And so a few weeks ago, we set out on a voyage from Ft. Lauderdale, knowing that it would be five days, and roughly 153 meals (included), before we would reach our destination: Ft. Lauderdale.

We sailed aboard a cruise ship, which had one of those cruise-ship names, like the Majestic Vagabond Restaurant of the Seas. She is a fine vessel, a tad larger than Connecticut, boasting (really) an onboard shopping mall. Leaving port, she weighed 75,000 tons, at least half of which was food. Here’s a log of our voyage:

DAY ONE: We arrive at the ship and meet our fellow voyagers, most of whom are wearing brand-new sneakers, as though they’re about to compete in the decathlon, as opposed to spending the next five days chewing.

We begin our cruise with a lifeboat drill, lining up in neat rows wearing our lifejackets, calmly awaiting instructions. In a real emergency, of course, we’d fight for the lifeboats like wild dogs battling for meat. We have all seen “Titanic.”

Speaking of meat: It’s time for dinner! In the dining room, we engage in sparkling intellectual repartee with our fellow voyagers (“What are you having?” “I’m having the salmon.” “Really? That’s what I’m having!” “Really?” etc.).

After dinner, it’s time to engage in the vast array of shipboard activities, by which I mean: drinking, gambling and shopping. By midnight, everyone is weary from a long partial day at sea, and it’s time to: Eat more! There’s a midnight buffet. Plus, if you pay a little extra, your cabin attendant will come around and stuff food into your mouth while you sleep.
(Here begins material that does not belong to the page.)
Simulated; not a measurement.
{"formula": "La2Ag3Al", "space_group": "Cm", "property": "plasma frequency and Fermi velocity", "method": {"name": "r²SCAN", "program": "The DFT code and BoltzTraP2 26.3.1", "known_error": "In our tests on 28 metals, its plasma frequencies missed the measured ones by 13% in the median and were mostly too high, most of all in the magnets Fe and FeSn, at 1.7 and 2.6 times the measured."}, "notes": ["BoltzTraP2 interpolated the bands from 1139 irreducible k-points. The sums over the Fermi surface are at 300 K, without spin–orbit coupling. The plasma frequency is Drude's, unscreened. All electrons are taken to have one mean free path λ, which isn't calculated. Correlations that make electrons heavier are left out."], "structure": {"cell": {"a": 10.87, "b": 4.732, "c": 7.522, "beta": 131.26}, "sites": [["La", "2a", 0, 0, 0], ["La", "2a", 0.0795, 0, 0.5852], ["Ag", "2a", 0.3654, 0, 0.5716], ["Ag", "2a", 0.3891, 0, 0.1866], ["Ag", "2a", 0.7019, 0, 0.0135], ["Al", "2a", 0.712, 0, 0.4042]], "relaxed_in": "r²SCAN", "starting_structure": "a guess, made by putting other elements into another crystal's structure, and relaxing or resizing it with learned potentials"}, "values": {"plasma_frequency_eV": 2.8, "rms_fermi_velocity_1e5_m_per_s": 3.42, "resistivity_times_mean_free_path_1e-16_ohm_m2": 24.0, "lowest_plasma_frequency_eV": 2.31, "highest_plasma_frequency_eV": 3.09, "resistivity_times_mean_free_path_along_best_axis_1e-16_ohm_m2": 20.6, "resistivity_times_mean_free_path_along_worst_axis_1e-16_ohm_m2": 29.8}, "ground_state": {"method": "r²SCAN", "program": "dft", "energy_above_hull_meV_per_atom": 16, "magnetic_order": "none"}, "notes_on_the_results": {"notes": ["The plasma frequency is 3.09 eV at 2° from the normal to the bc plane, 2.94 along b and 2.31 at 2° from c, with a root mean square of 2.80. On their own k-mesh, these sums have 0.62 states per eV and atom at the Fermi level.", "The resistivity times λ is 20.6 × 10⁻¹⁶ Ω m² at 2° from the normal to the bc plane, 23.3 along b and 29.8 at 2° from c, with a harmonic mean of 24.0."]}, "run_times": {"this_property": ["r²SCAN single point with band energies (6 atoms, 320 k-points, bands at 152 k-points): 29 s on 4 vCPUs (AMD EPYC).", "r²SCAN single point with band energies, 4 runs (6 atoms, 320 k-points): from 11 s (bands at 384 k-points) to 27 s (bands at 1,139 k-points) on 16 vCPUs (AMD EPYC), summing to 71 s.", "BoltzTraP2, band interpolation and Boltzmann transport, 3 runs (6 atoms, 4 bands): from 4 s (152 irreducible k-points) to 5 s (1,139 irreducible k-points) on 4 vCPUs (AMD EPYC), summing to 14 s.", "Together these used 22 vCPU-minutes."]}}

DAY TWO: When we wake up, the Restaurant of the Seas has docked at the exotic island of Key West. This is four hours from our house by car. By ship, we made it in just 13 hours.

Before going ashore, we eat a buffet-style breakfast. We are issued enormous plates; they look like small wading pools. It is not easy to cover every square foot of plates this size with food. But we manage, because we know we must soon cross, on foot, several hundred feet of barren, commerce-free no-man’s-land between the ship and the Key West shopping district.

Carrying our purchases, we return to the ship in time for more intellectual give-and-take (“Really? I’m having the prime rib too!”). In our cabin, we find chocolates on our pillows. Clearly, they want us dead.

DAY THREE: We arrive in Cozumel, Mexico. After a hearty breakfast, we go ashore and experience Mexico, which consists of souvenir stores and restaurants where everyone speaks English and accepts dollars. Travel is a good way to learn about other cultures.

That night, back on the ship, we go to a piano bar, where the piano player gets everybody in a festive mood by playing–I am not making this up–“The Wreck of the Edmund Fitzgerald.” Party time!

DAY FOUR: The ocean is rough. At breakfast, there’s a moment when I’m watching maybe two dozen cruisers going through the buffet line, each holding a wading pool heaped with food. The deck shifts, and the cruisers, in perfect unison, all lurch to the right, then back to the left. Nobody drops so much as a waffle. I am damned proud to be serving with this outfit.

DAY FIVE: We arrive, at last, in Ft. Lauderdale. We are tired, but we are also, because of this experience, something more: fat. We vow to go on the South Beach Diet, or even just the Beach Diet, where all you eat is sand. But some day we will return to the sea, because we know that there are many more adventures awaiting us on the vastness of the ocean.

For example, we have yet to try the shrimp scampi.